Rinse the boiling fowl and put it into a large saucepan. Cover with 3 litres (12 cups) of cold water and bring to the boil, skimming the surface with a slotted spoon to remove any scum. If your pan is not big enough you can add more water once the liquid has reduced a little. Add the celery, carrot, parsley stalks and the onion studded with a few cloves. Season lightly with salt and add a few black peppercorns. Lower the heat and simmer for about 2 hours.
Make the pasta dough following the instructions. Cover with a clean cloth and leave it to rest for 30 minutes. Roll out the pasta dough, to the second-last setting (following the manufacturer’s instructions). Dust with flour and pass the pasta strips through the tagliolini cutters. If your pasta machine does not have this cutter, then roll up each pasta strip along its length and cut at 3 mm (⅛ in) intervals with a sharp knife. Toss the noodles through your fingers to separate them and put them onto a tray, lightly dusted with flour.

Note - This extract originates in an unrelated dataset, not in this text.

Calculated properties

At the r2SCAN+rVV10 level, the Vac_N (q = 0) defect (site 5 of 7) in monoclinic Sc₄Al₃N₇ (space group Cm) (vs. pure elements, 42 atoms/cell) shows a formation energy of 4.39 eV. At the DFT-HSE06 level, the Vac_Pt (q = 0) defect in tetragonal PtAlO₄ (space group I4₁md) (vs. pure elements, 24 atoms/cell) (remark: doubtful: it includes the strain energy of another functional's geometry) shows a formation energy of 10.39 eV.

Meanwhile, put a large saucepan of salted water to boil.
Remove the fowl from the pan, strain the stock and discard the vegetables. Boil the tagliolini in the boiling, salted water for about 3 minutes, or until cooked. Put a ladleful of hot stock into each soup bowl and add a serving of tagliolini. Sprinkle with Parmesan cheese, black pepper and serve immediately.